Required action: In the thread on modifying the {} and [] tokens, which opcode does the parser compile {} into?

Modifying the {} and [] tokens

Sat Aug 23 09:56:13 EDT 2003

In article <ckjekvcm6pf4hhq59ro08p20gk6lf9himp at 4ax.com>,
	Geoff Howland <ghowland at lupineNO.SPAMgames.com> writes:

[snip]

> I've explored all of __builtins__ that I have been able to, and
> replacing dict there does nothing either, so I'm beginning to think
> that {}, [], etc are bound to types in the C code only and not
> available at all through Python to be re-typed.
> 
> Is this correct?  Is there no way to change type on these expression
> delimeters?
> 
> I would think that somewhere this is a Python accessable definitely of
> what <type 'dict'> is that could be altered, so far I cant seem to
> find any reference to it through the Python Language Reference, Python
> in a Nutshell, or any google search.
> 
> Python in a Nutshell specifies that dict(d={}) is essentially d = {},
> but I can't find a description of how this token/expression to type
> binding happens.

The parser compiles {} into the BUILD_MAP opcode which the eval loop 
interprets by calling PyDict_New(). This creates a dict object
independently of whatever __builtins__.dict is bound to.

I discovered this by disassembling some code and looking up the opcode
in the bytecode interpreter eval loop (Python/ceval.c).

>>> import dis
>>> code = compile("{}", "<test>", "single")
>>> dis.dis(code)
  1           0 BUILD_MAP                0
              3 PRINT_EXPR
              4 LOAD_CONST               0 (None)
              7 RETURN_VALUE

Reading the Language Reference can help a lot, too.

> It seems like it would be really handy to add features to all
> containers equally though, especially since you should be able to get
> new functionality from any code written even if it didn't know about
> your new features because it could instantiate with the new type.

I think that's precisely the reason why this feature will probably
never make it into Python. I, for one, don't want a module that I import
to change the meaning of a literal just because that module wants to use
a funky form of dict internally.

It's possible it could be encapsulated on a per-file basis, but that
would probably require adding another opcode for each builtin type. 

In the end, it's just not worth the trouble. 99.9% of the time, I think
you will find that subclassing the builtin types and giving the new
classes short names will suffice. I mean, how much of a hardship is it
to do the following:

class d(dict):
    def __add__(self, other):
        # stuff

d({1:2}) + d({3:4})

It's only 3 extra characters each time; everyone who reads it knows what
is going on, knows to look for "class d" to find out how it's different
from a normal dict; it doesn't screw up other people's code; and it even
allows for you to define "class YetAnotherDict(dict)" which has
completely different behavior and use both at the same time.

If you're still not convinced, ask yourself these questions:

* How would you apply the new subclass?
  - Only on new literals after the subclass definition (and registry of
    the subclass with some special hook)?
  - On every new object that would normally have been the base type?
  - On every previously existing object with the base type?
  - In just the one module? or others which import it? or also in
    modules imported after the one with the subclass?

* How does your choice above work with code compiled on-the-fly with
  eval, exec or execfile?

* How do you deal with multiple subclasses being defined and registered?

* How would you pass in initialization information?

Data block:
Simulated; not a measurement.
{"formula": "Sr2Bi2O5", "space_group": "Pnma", "property": "phonon spectrum", "method": {"name": "harmonic phonons by finite displacements in r²SCAN", "program": "The DFT code for the forces and phonopy 4.13 for the interpolation, with our own scripts for the force constants and sums", "known_error": "In our tests of r²SCAN on insulators without moments, the highest optical frequency at Γ, without any longitudinal shift, was typically 1.3% from the measured one (91 crystals) and the entropy at 298 K 1.2% (62), with nine in ten within about 6 and 4%, but one soft polar mode was 30% too low."}, "notes": ["The force constants are from frozen waves at 8 distinct wavevectors, on a superlattice that is at least 12 Å across.", "The LO–TO splitting is from Born charges and ε∞ found by perturbation theory with r²SCAN.", "The optical frequencies at Γ are without the shift of the longitudinal modes.", "The sums over the modes are given whether or not the crystal survives to each temperature, and leave out anharmonicity and thermal expansion.", "An instability between the calculated wavevectors could be missed, as could a weak one to a uniform strain.", "The Debye temperature is that of a Debye spectrum with the same mean frequency, and can lie far from the usual one, which rests on the sound waves.", "The dispersion's lines are in the reciprocal axes of the conventional cell, and run from Γ up to the wave that doubles the primitive cell. A point with * is interpolated, which is least sure for the lowest branches, and can make a real mode imaginary. At ζ = 0 the longitudinal modes have their shift for that direction. Only the lowest and the highest modes are listed, and … stands for the rest.", "Wavevectors q are in the reciprocal axes of the conventional cell.", "The vibrations are calculated without spin–orbit coupling, which can shift them with such heavy atoms."], "caution": "The crystal's structure or ground state is in some doubt; see the notes after the results.", "structure": {"cell": {"a": 14.389, "b": 6.184, "c": 7.671}, "sites": [["Sr", "4c", 0.0533, 0.25, 0.1233], ["Sr", "4c", 0.0661, 0.25, 0.6267], ["Bi", "4c", 0.3089, 0.25, 0.3691], ["Bi", "4c", 0.3162, 0.25, 0.8837], ["O", "4c", 0.2582, 0.25, 0.6283], ["O", "8d", 0.0863, 0.5102, 0.3674], ["O", "8d", 0.0928, 0.511, 0.8821]], "relaxed_in": "r²SCAN", "starting_structure": "a calculated one from the Materials Project"}, "values": {"has_imaginary_modes": false, "highest_frequency_cm-1": 668, "optical_frequencies_at_gamma_cm-1": [31, 41, 41, 48, 50, 50, 56, 64, 65, 68, 69, 69, 71, 81, 82, 87, 88, 89, 90, 91, 104, 112, 112, 116, 123, 124, 124, 125, 126, 127, 128, 131, 132, 133, 139, 141, 146, 146, 148, 150, 159, 166, 168, 170, 175, 179, 179, 179, 181, 183, 184, 190, 195, 205, 205, 220, 221, 224, 225, 251, 251, 251, 253, 256, 256, 269, 270, 273, 275, 277, 279, 290, 301, 311, 315, 323, 329, 330, 346, 352, 362, 368, 372, 379, 393, 522, 525, 525, 528, 535, 535, 544, 546, 550, 551, 551, 557, 616, 617, 623, 634, 634, 652, 655, 665], "highest_longitudinal_frequency_at_gamma_cm-1": 668, "frequencies_at_zone_boundary_cm-1": {"q = (1/2, 0, 0)": [20, 20, 25, 25, 34, 34, 41, 41, 61, 61, 65, 65, 66, 66, 69, 69, 85, 85, 88, 88, 92, 92, 92, 92, 113, 113, 114, 114, 122, 122, 127, 127, 128, 128, 133, 133, 140, 140, 144, 144, 148, 148, 156, 156, 172, 172, 173, 173, 179, 179, 181, 181, 183, 183, 193, 193, 205, 205, 220, 220, 225, 225, 251, 251, 252, 252, 256, 256, 271, 271, 276, 276, 278, 278, 294, 294, 317, 317, 329, 329, 345, 345, 365, 365, 376, 376, 396, 396, 525, 525, 525, 525, 535, 535, 545, 545, 550, 550, 554, 554, 616, 616, 634, 634, 653, 653, 667, 667], "q = (0, 0, 1/2)": [38, 38, 41, 41, 49, 49, 56, 56, 63, 63, 69, 69, 69, 69, 76, 76, 80, 80, 81, 81, 94, 94, 113, 113, 115, 115, 118, 118, 122, 122, 122, 122, 130, 130, 136, 136, 139, 139, 148, 148, 151, 151, 152, 152, 159, 159, 163, 163, 170, 170, 171, 171, 179, 179, 186, 186, 205, 205, 218, 218, 243, 243, 246, 246, 262, 262, 266, 266, 267, 267, 278, 278, 281, 281, 302, 302, 319, 319, 322, 322, 342, 342, 359, 359, 362, 362, 375, 375, 531, 531, 537, 537, 545, 545, 551, 551, 556, 556, 578, 578, 617, 617, 638, 638, 653, 653, 654, 654], "q = (0, 1/2, 0)": [40, 40, 43, 43, 44, 44, 56, 56, 59, 59, 61, 61, 74, 74, 75, 75, 76, 76, 90, 90, 91, 91, 93, 93, 108, 108, 109, 109, 116, 116, 119, 119, 134, 134, 135, 135, 137, 137, 144, 144, 154, 154, 165, 165, 170, 170, 177, 177, 178, 178, 187, 187, 213, 213, 215, 215, 238, 238, 240, 240, 241, 241, 245, 245, 256, 256, 256, 256, 275, 275, 277, 277, 286, 286, 287, 287, 311, 311, 326, 326, 331, 331, 340, 340, 351, 351, 354, 354, 526, 526, 526, 526, 560, 560, 560, 560, 593, 593, 610, 610, 621, 621, 622, 622, 631, 631, 634, 634], "q = (1/2, 0, 1/2)": [40, 40, 44, 44, 44, 44, 50, 50, 64, 64, 70, 70, 76, 76, 78, 78, 79, 79, 80, 80, 96, 96, 103, 103, 114, 114, 116, 116, 126, 126, 129, 129, 134, 134, 136, 136, 139, 139, 143, 143, 148, 148, 152, 152, 163, 163, 164, 164, 169, 169, 169, 169, 180, 180, 185, 185, 206, 206, 218, 218, 244, 244, 244, 244, 265, 265, 266, 266, 270, 270, 274, 274, 278, 278, 293, 293, 319, 319, 328, 328, 353, 353, 354, 354, 360, 360, 375, 375, 532, 532, 535, 535, 546, 546, 554, 554, 554, 554, 573, 573, 622, 622, 636, 636, 653, 653, 654, 654], "q = (1/2, 1/2, 0)": [41, 41, 41, 41, 49, 49, 49, 49, 61, 61, 61, 61, 74, 74, 74, 74, 84, 84, 84, 84, 92, 92, 92, 92, 109, 109, 109, 109, 118, 118, 118, 118, 133, 133, 133, 133, 142, 142, 142, 142, 156, 156, 156, 156, 177, 177, 177, 177, 182, 182, 182, 182, 214, 214, 214, 214, 239, 239, 239, 239, 243, 243, 243, 243, 256, 256, 256, 256, 275, 275, 275, 275, 287, 287, 287, 287, 317, 317, 317, 317, 337, 337, 337, 337, 353, 353, 353, 353, 526, 526, 526, 526, 560, 560, 560, 560, 601, 601, 601, 601, 621, 621, 621, 621, 633, 633, 633, 633], "q = (0, 1/2, 1/2)": [44, 44, 53, 53, 59, 59, 63, 63, 64, 64, 69, 69, 70, 70, 74, 74, 83, 83, 83, 83, 98, 98, 102, 102, 110, 110, 116, 116, 122, 122, 132, 132, 139, 139, 142, 142, 142, 142, 145, 145, 146, 146, 152, 152, 157, 157, 159, 159, 170, 170, 177, 177, 212, 212, 213, 213, 236, 236, 237, 237, 255, 255, 259, 259, 262, 262, 267, 267, 267, 267, 277, 277, 284, 284, 287, 287, 309, 309, 323, 323, 334, 334, 334, 334, 344, 344, 352, 352, 531, 531, 532, 532, 574, 574, 586, 586, 589, 589, 598, 598, 606, 606, 610, 610, 644, 644, 644, 644], "q = (1/2, 1/2, 1/2)": [49, 49, 49, 49, 58, 58, 58, 58, 67, 67, 67, 67, 75, 75, 75, 75, 80, 80, 80, 80, 100, 100, 100, 100, 112, 112, 112, 112, 128, 128, 128, 128, 140, 140, 140, 140, 143, 143, 143, 143, 148, 148, 148, 148, 161, 161, 161, 161, 172, 172, 172, 172, 213, 213, 213, 213, 237, 237, 237, 237, 255, 255, 255, 255, 266, 266, 266, 266, 270, 270, 270, 270, 286, 286, 286, 286, 316, 316, 316, 316, 333, 333, 333, 333, 349, 349, 349, 349, 532, 532, 532, 532, 579, 579, 579, 579, 594, 594, 594, 594, 609, 609, 609, 609, 644, 644, 644, 644]}, "dispersion_cm-1": {"(ζ, 0, 0)": {"ζ = 0": [0, 0, 0, 31, 41, 41, 48, 50, 50, 56, 64, 65, 68, 69, 69, 71, 81, "…", 634, 652, 655, 665, 668], "ζ = 1/4*": [10, 13, 18, 28, 37, 41, 41, 46, 57, 58, 63, 65, 67, 69, 69, "…", 634, 652, 654, 666, 668], "ζ = 1/2": [20, 20, 25, 25, 34, 34, 41, 41, 61, 61, 65, 65, 66, 66, 69, 69, 85, 85, 88, 88, 92, 92, 92, 92, 113, 113, 114, 114, 122, 122, "…", 554, 554, 616, 616, 634, 634, 653, 653, 667, 667]}, "(0, ζ, 0)": {"ζ = 0": [0, 0, 0, 31, 41, 41, 48, 50, 50, 56, 64, 65, 68, 69, 69, 71, 81, "…", 634, 635, 652, 655, 665], "ζ = 1/4*": [25, 30, 34, 41, 42, 43, 48, 54, 56, 58, 66, 67, 73, 75, 75, "…", 630, 630, 637, 644, 660], "ζ = 1/2": [40, 40, 43, 43, 44, 44, 56, 56, 59, 59, 61, 61, 74, 74, 75, 75, 76, 76, 90, 90, 91, 91, 93, 93, 108, 108, 109, 109, 117, 117, "…", 610, 610, 621, 621, 622, 622, 631, 631, 634, 634]}, "(0, 0, ζ)": {"ζ = 0": [0, 0, 0, 31, 41, 41, 48, 50, 50, 56, 64, 65, 68, 69, 69, 71, 81, "…", 634, 650, 652, 655, 665], "ζ = 1/4*": [20, 21, 40, 45, 47, 50, 50, 52, 52, 59, 62, 64, 66, 71, 73, "…", 640, 642, 656, 656, 657], "ζ = 1/2": [38, 38, 41, 41, 49, 49, 56, 56, 63, 63, 69, 69, 69, 69, 76, 76, 80, 80, 81, 81, 94, 94, 113, 113, 115, 115, 118, 118, 122, 122, "…", 578, 578, 617, 617, 638, 638, 653, 653, 654, 654]}}, "density_of_states": {"bin_width_cm-1": 40, "percent_of_modes": [2, 14, 11, 14, 9, 6, 11, 5, 7, 2, 0, 0, 0, 7, 4, 5, 3]}, "mean_frequency_cm-1": 254, "mean_frequency_by_element_cm-1": {"Sr": 138, "Bi": 114, "O": 357}, "debye_temperature_of_the_mean_frequency_K": 488, "widest_gap_cm-1": 123, "branch_groups": [{"branches": 88, "range_cm-1": [0, 399], "kinetic_energy_percent": {"O": 47, "Sr": 27, "Bi": 26}}, {"branches": 20, "range_cm-1": [522, 668], "kinetic_energy_percent": {"O": 95}}], "zero_point_energy_meV_per_atom": 47.3, "vibrational_free_energy_meV_per_atom": {"50 K": 47, "100 K": 43, "200 K": 27, "298 K": 1, "600 K": -116, "1000 K": -329}, "vibrational_entropy_J_per_K_mol_atoms": {"50 K": 3.6, "100 K": 10.0, "200 K": 20.8, "298 K": 28.8, "600 K": 44.7, "1000 K": 57.1}, "isochoric_heat_capacity_J_per_K_mol_atoms": {"50 K": 6.2, "100 K": 12.4, "200 K": 18.6, "298 K": 21.3, "600 K": 23.9, "1000 K": 24.5}, "isochoric_specific_heat_at_298_K_J_per_g_K": 0.285, "mean_on_site_force_constant_N_per_m": {"Sr": 111, "Bi": 322, "O": 148}, "rms_displacement_along_one_axis_at_298_K_Å": {"Sr": 0.092, "Bi": 0.092, "O": 0.113}, "rms_displacement_along_one_axis_at_0_K_Å": {"Sr": 0.041, "Bi": 0.033, "O": 0.064}, "rms_displacement_by_axis_at_298_K_Å": {"Sr": {"a": 0.104, "b": 0.084, "c": 0.087}, "Bi": {"a": 0.096, "b": 0.092, "c": 0.09}, "O": {"a": 0.118, "b": 0.112, "c": 0.11}}}, "measured": ["Measured on Sr2Bi2O5 (phase not stated): heat capacity 201.9 J/(mol K) (298.15 K).", "Measured on Sr2Bi2O5 (phase not stated): standard entropy 261.2 J/(mol K) (298.15 K, low-temperature heat capacity)."], "ground_state": {"method": "r²SCAN", "program": "dft", "energy_above_hull_meV_per_atom": 0, "magnetic_order": "none"}, "notes_on_the_results": {"notes": ["The zone's boundary is listed only where a wave doubles the cell. The softest mode there has 65% of its kinetic energy on Bi, 24% on Sr and 11% on O, and moves the atoms mostly along c.", "The remaining notes are on the crystal's structure and ground state.", "Learned potentials relaxed some other structures of this formula and put them higher, and DFT didn't calculate them, so one may still be lower.", "Without spin–orbit coupling, a wide gap in r²SCAN of an oxide of Bi is typically within about 10% of the measured edge of absorption."]}, "run_times": {"this_property": ["r²SCAN single point (36 atoms, 32 k-points): 47 s on 4 vCPUs (AMD EPYC).", "r²SCAN single point, 138 runs: from 17 s (36 atoms, 32 k-points) to 2.8 min (72 atoms, 16 k-points) on 16 vCPUs, summing to 2.4 h.", "r²SCAN DFPT permittivity and Born charges with their ground state (36 atoms, 24 k-points, further k-points of its own for the field's response): 96 s on 16 vCPUs (AMD EPYC).", "phonopy, phonon spectrum and thermal properties from given force constants (36 atoms): 7 s on 4 vCPUs (AMD EPYC).", "phonopy, phonon density of states from given force constants (36 atoms): 3 s on 4 vCPUs (AMD EPYC).", "phonopy, phonon dispersion from given force constants (36 atoms): 2 s on 4 vCPUs (AMD EPYC).", "Together these used 39 vCPU-hours."]}}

Output of the task: BUILD_MAP